Schema-Driven Orchestration Engine

Why this exists

The orchestration runtime introduces explicit schema validation and deterministic execution rules for multi-agent pipelines. The design favors predictable behavior over implicit conversational memory.

Main components

  • AgentManifest schema (src/agents/manifest.ts): validates personas, relationships, topology constraints, and a strict DAG pipeline.
  • Persona registry (src/agents/persona-registry.ts): renders templated prompts with runtime context and routes behavioral events.
  • Stateful storage for stateless execution (src/agents/state-context.ts): each node execution reads payload + state from storage to get fresh context.
  • DAG pipeline runner (src/agents/pipeline.ts): executes actor nodes, evaluates state/history/repo conditions, enforces retry/depth limits.
  • Orchestration facade (src/agents/orchestration.ts): wires manifest + registry + pipeline + state manager with env-driven limits.
  • Hierarchical resource suballocation (src/agents/provisioning.ts): builds child git-worktree and child port-range requests from parent allocation data.
  • Recursive manager runtime (src/agents/manager.ts): queue-aware fanout/fan-in execution with fail-fast child cancellation and session-level abort propagation.

Constraint model

  • Relationship constraints: per-edge limits (maxDepth, maxChildren) and process-level cap (AGENT_RELATIONSHIP_MAX_CHILDREN).
  • Pipeline constraints: per-node retry limits and process-level cap (AGENT_TOPOLOGY_MAX_RETRIES).
  • Topology constraints: max depth and retries from manifest + env caps.

Stateless handoffs

Node payloads are persisted under the state root.

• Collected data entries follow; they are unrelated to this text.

- amorphous In-Zn oxide (In:Zn = 5:1), O atom (bonded to 2 In and 2 Zn; 2.93 Å from the defect) at an O vacancy (charge +2; the missing O was bonded to 4 In; nearest metals In at 2.1 Å, In at 2.2 Å, In at 2.4 Å, In at 2.8 Å and In at 3.6 Å): HSE06 on r2SCAN geometries (remark: such values missed their lab check; a learned potential made the glass) ¹⁷O quadrupole coupling constant (C_Q) -3.16 MHz
- a-InGaZnO (In:Ga:Zn = 2:1:1), O atom (bonded to 1 In and 2 Ga at 1.83 to 2.13 Å), defect-free, melt-quenched sample 6: LAK on r2SCAN geometries (remark: such values missed their lab check; a learned potential made the glass) ¹⁷O quadrupole coupling constant (C_Q) 4.84 MHz
- a-InGaZnO (In:Ga:Zn = 3:2:1), O atom (bonded to 2 In, 1 Ga and 1 Zn at 2.03 to 2.24 Å), defect-free, melt-quenched sample 2: r2SCAN with semicore states (remark: such values missed their lab check; a learned potential made the glass) ¹⁷O quadrupole coupling constant (C_Q) 3.01 MHz
- a-InGaZnO$_{4}$ obtained at a quenching rate of 270 K ps⁻¹, O atom (bonded to 1 In, 1 Ga and 1 Zn at 1.84 to 2.08 Å), defect-free, melt-quenched sample 6: LAK on r2SCAN geometries (remark: such values missed their lab check; a learned potential made the glass) ¹⁷O quadrupole coupling constant (C_Q) 4.10 MHz
- a-InZnO (In:Zn = 1:3), O atom (bonded to 2 In and 2 Zn at 1.95 to 2.25 Å), defect-free, melt-quenched sample 1: HSE06 on r2SCAN geometries (remark: such values missed their lab check; a learned potential made the glass) ¹⁷O quadrupole coupling constant (C_Q) 3.80 MHz
- a-InGaZnO (In:Ga:Zn = 2:3:1), O atom (bonded to 3 Ga at 1.89 to 1.95 Å), defect-free, melt-quenched sample 2: DFT (r2SCAN) (remark: such values missed their lab check; a learned potential made the glass) ¹⁷O quadrupole coupling constant (C_Q) 4.77 MHz, asymmetry parameter η of the electric field gradient tensor 0.34
- a-InGaO (In:Ga = 1:1), O atom (bonded to 1 In and 2 Ga; 3.32 Å from the defect) at an O vacancy (charge +2; the missing O was bonded to 3 In; nearest metals In at 1.9 Å, In at 2.3 Å, In at 2.4 Å, In at 3.1 Å and Ga at 3.2 Å): LAK on r2SCAN geometries (remark: such values missed their lab check; a learned potential made the glass) ¹⁷O quadrupole coupling constant (C_Q) 4.18 MHz
- amorphous In-Ga-Zn oxide (In:Ga:Zn = 4:2:3), O atom (neighbours Ga at 1.90 Å (which has 4 O), Ga at 1.99 Å (4 O), In at 2.19 Å (5 O), In at 2.54 Å (5 O); 2.11 Å from the defect) at an O vacancy (charge +2; the missing O was bonded to 3 In; nearest metals In at 2.3 Å, In at 2.4 Å, In at 2.7 Å, Ga at 3.0 Å and Zn at 3.1 Å): LAK on r2SCAN geometries (remark: such values missed their lab check; a learned potential made the glass; includes a lasting rearrangement of the glass; the sign means little, as η is near 1) ¹⁷O quadrupole coupling constant (C_Q) -2.89 MHz, asymmetry parameter η of the electric field gradient tensor 0.76
- amorphous In-Ga-Zn oxide (In:Ga:Zn = 5:1:3), O atom (of a hydroxyl; neighbours In at 2.19 Å (which has 6 O), In at 2.21 Å (6 O), In at 2.44 Å (6 O); H at 0.966 Å; 0.97 Å from the defect) at interstitial H (charge +1; as a hydroxyl; nearest metals Zn at 2.3 Å, In at 2.6 Å, In at 2.7 Å, In at 2.7 Å and Zn at 3.0 Å): DFT (r2SCAN) (remark: such values missed their lab check; a learned potential made the glass) ¹⁷O quadrupole coupling constant (C_Q) -7.13 MHz, asymmetry parameter η of the electric field gradient tensor 0.56
- a-InGaZnO (In:Ga:Zn = 1:2:1), O atom (of a hydroxyl; neighbours Zn at 1.99 Å (which has 4 O), Zn at 2.03 Å (4 O), Zn at 2.09 Å (4 O); H at 0.967 Å; 0.97 Å from the defect) at interstitial H (charge +1; as a hydroxyl; nearest metals Zn at 2.5 Å, Zn at 2.5 Å, Zn at 2.5 Å, Ga at 3.2 Å and Ga at 3.2 Å): HSE06 on r2SCAN geometries (remark: such values missed their lab check; a learned potential made the glass) ¹⁷O quadrupole coupling constant (C_Q) -6.40 MHz, asymmetry parameter η of the electric field gradient tensor 0.16
- a-InGaZnO (In:Ga:Zn = 1:1:2), O atom (bonded to 1 In, 1 Ga and 2 Zn; 3.55 Å from the defect) at interstitial H (charge +1; as a hydroxyl; nearest metals Ga at 2.3 Å, Zn at 2.4 Å, Ga at 2.7 Å, Zn at 2.9 Å and Ga at 3.6 Å): HSE06 on r2SCAN geometries (remark: such values missed their lab check; a learned potential made the glass) ¹⁷O quadrupole coupling constant (C_Q) -2.54 MHz
- amorphous In-Ga-Zn oxide (In:Ga:Zn = 1:3:2), O atom (bonded to 1 Ga and 2 Zn at 1.83 to 1.96 Å), defect-free, quenched sample 2: LAK on r2SCAN geometries (remark: such values missed their lab check; a learned potential made the glass) ¹⁷O quadrupole coupling constant (C_Q) 4.67 MHz
- a-InGaZnO (In:Ga:Zn = 3:1:1), O atom (bonded to 3 In and 1 Ga; 2.82 Å from the defect) at an O vacancy holding one H (charge +1; as H on metal; the missing O was bonded to 2 In and 1 Ga; nearest metals Ga at 1.6 Å, In at 2.2 Å, In at 2.6 Å, In at 3.2 Å and In at 3.6 Å): LAK on r2SCAN geometries (remark: such values missed their lab check; a learned potential made the glass) ¹⁷O quadrupole coupling constant (C_Q) 3.58 MHz
- a-InGaO (In:Ga = 1:2), O atom (neighbours Ga at 1.83 Å (which has 4 O), In at 2.08 Å (5 O), In at 2.08 Å (4 O); 2.09 Å from the defect) at an O vacancy holding one H (charge +1; as H on metal; the missing O was bonded to 4 In; nearest metals In at 2.1 Å, In at 2.2 Å, In at 2.3 Å, Ga at 3.3 Å and In at 3.6 Å): DFT (r2SCAN) (remark: such values missed their lab check; a learned potential made the glass) ¹⁷O quadrupole coupling constant (C_Q) 5.50 MHz, asymmetry parameter η of the electric field gradient tensor 0.40
- amorphous In-Ga-Zn oxide (In:Ga:Zn = 4:1:1), O atom (bonded to 4 In; 2.99 Å from the defect) at an O vacancy holding one H (charge -1; as H on metal; the missing O was bonded to 2 In and 1 Ga; nearest metals In at 1.7 Å, In at 1.8 Å, In at 2.1 Å, In at 3.0 Å and In at 3.6 Å): DFT (r2SCAN) (remark: such values missed their lab check; a learned potential made the glass; it may ionize in a larger cell; metals trap two of the electrons, and in HSE06 such forms are almost never as stable as charge +1) ¹⁷O quadrupole coupling constant (C_Q) 2.11 MHz, asymmetry parameter η of the electric field gradient tensor 0.76
- a-GaZnO (Ga:Zn = 1:2), O atom (bonded to 1 Ga and 2 Zn; 3.36 Å from the defect) at an O vacancy (charge +2; the missing O was bonded to 1 Ga and 2 Zn; nearest metals Zn at 2.5 Å, Zn at 2.5 Å, Ga at 2.9 Å, Ga at 3.1 Å and Ga at 3.4 Å): LAK on r2SCAN geometries (remark: such values missed their lab check; a learned potential made the glass; includes a lasting rearrangement of the glass) ¹⁷O quadrupole coupling constant (C_Q) 4.62 MHz
- amorphous-phase In$_{2}$O$_{3}$, O atom (bonded to 4 In; 3.47 Å from the defect) at an O vacancy holding two H (charge +2; as one H on metal and a hydroxyl; the missing O was bonded to 4 In; nearest metals In at 2.0 Å, In at 2.3 Å, In at 2.4 Å, In at 3.0 Å and In at 3.7 Å): HSE06 on r2SCAN geometries (remark: such values missed their lab check; a learned potential made the glass; the sign means little, as η is near 1) ¹⁷O quadrupole coupling constant (C_Q) -2.36 MHz
- a-InGaO (In:Ga = 1:5), O atom (bonded to 3 Ga; 2.75 Å from the defect) at interstitial H (charge -1; as H on metal; nearest metals Ga at 1.6 Å, Ga at 2.6 Å, Ga at 3.1 Å, Ga at 3.2 Å and Ga at 3.3 Å): LAK on r2SCAN geometries (remark: such values missed their lab check; a learned potential made the glass; usually not the lowest form at this charge) ¹⁷O quadrupole coupling constant (C_Q) 5.67 MHz
- a-InGaZnO (In:Ga:Zn = 1:1:4), O atom (bonded to 3 In and 2 Zn; to 3 In and 1 Zn without the defect; 3.17 Å from the defect) at an O vacancy holding one H (charge -1; as H on metal; the missing O was bonded to 1 In and 2 Zn; nearest metals Zn at 1.9 Å, Zn at 1.9 Å, In at 2.5 Å, Zn at 3.0 Å and Ga at 3.1 Å): LAK on r2SCAN geometries (remark: such values missed their lab check; a learned potential made the glass; metals trap two of the electrons, and in HSE06 such forms are almost never as stable as charge +1; includes a lasting rearrangement of the glass) ¹⁷O quadrupole coupling constant (C_Q) -1.07 MHz
- amorphous In-Ga oxide (In:Ga = 2:1), O atom (bonded to 3 In; 3.30 Å from the defect) at an O vacancy holding one H (charge +1; as H on metal; the missing O was bonded to 2 In and 1 Ga; nearest metals In at 2.0 Å, In at 2.1 Å, Ga at 2.8 Å, In at 3.1 Å and Ga at 3.2 Å): DFT (r2SCAN) (remark: such values missed their lab check; a learned potential made the glass; includes a lasting rearrangement of the glass) ¹⁷O quadrupole coupling constant (C_Q) 6.40 MHz, asymmetry parameter η of the electric field gradient tensor 0.28
- a-InGaZnO (In:Ga:Zn = 1:3:6), O atom (bonded to 4 Zn; 3.24 Å from the defect) at an O vacancy holding two H (charge +2; as one H on metal and a hydroxyl; the missing O was bonded to 1 Ga and 3 Zn; nearest metals Ga at 1.8 Å, Zn at 2.1 Å, Zn at 2.3 Å, Zn at 2.8 Å and Zn at 3.3 Å): HSE06 on r2SCAN geometries (remark: such values missed their lab check; a learned potential made the glass; the structure isn't a minimum in HSE06) ¹⁷O quadrupole coupling constant (C_Q) -2.40 MHz
- a-InGaZnO (In:Ga:Zn = 3:1:2), O atom (bonded to 3 In; to 2 In and 1 Zn without the defect; 2.41 Å from the defect) at an O vacancy (charge +2; the missing O was bonded to 4 In; nearest metals In at 2.0 Å, In at 2.3 Å, In at 2.4 Å, In at 2.4 Å and Ga at 3.3 Å): HSE06 on r2SCAN geometries (remark: such values missed their lab check; a learned potential made the glass; includes a lasting rearrangement of the glass) ¹⁷O quadrupole coupling constant (C_Q) 6.15 MHz
- a-InGaZnO (In:Ga:Zn = 10:1:1), O atom (bonded to 3 In and 1 Zn; 3.43 Å from the defect) at interstitial H (charge -1; as H on metal; nearest metals In at 1.9 Å, In at 1.9 Å, In at 2.4 Å, Zn at 2.7 Å and In at 3.0 Å): HSE06 on r2SCAN geometries (remark: such values missed their lab check; a learned potential made the glass; usually not the lowest form at this charge) ¹⁷O quadrupole coupling constant (C_Q) 1.47 MHz
- a-InGaO (In:Ga = 3:1), O atom (bonded to 2 In and 1 Ga; 3.18 Å from the defect) at interstitial H (charge -1; as H on metal; nearest metals In at 1.7 Å, Ga at 2.3 Å, In at 3.0 Å, Ga at 3.2 Å and Ga at 3.2 Å): DFT (r2SCAN) (remark: such values missed their lab check; a learned potential made the glass; the structure isn't a minimum in HSE06; usually not the lowest form at this charge; includes a lasting rearrangement of the glass) ¹⁷O quadrupole coupling constant (C_Q) 2.97 MHz, asymmetry parameter η of the electric field gradient tensor 0.83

Nodes do not inherit in-memory conversational context from previous node runs. Fresh context is reconstructed from the handoff and persisted state each execution.

Recursive execution model

  • Recursive planning is schema-driven: a node returns child intents rather than imperatively spawning children.
  • Parent execution ends before child runs begin; the parent token is released and reacquired only for aggregate phase execution.
  • Child sessions use deterministic hierarchical IDs (<parent>_child_<n>) and are cancellable through parent session closure.
  • Resource orchestration remains external to AgentManager via middleware hooks for child allocation/release.

Security note

Tool clearance allowlists/banlists are currently data-model stubs. Enforcement must be implemented in the tool execution boundary before relying on these policies for hard guarantees.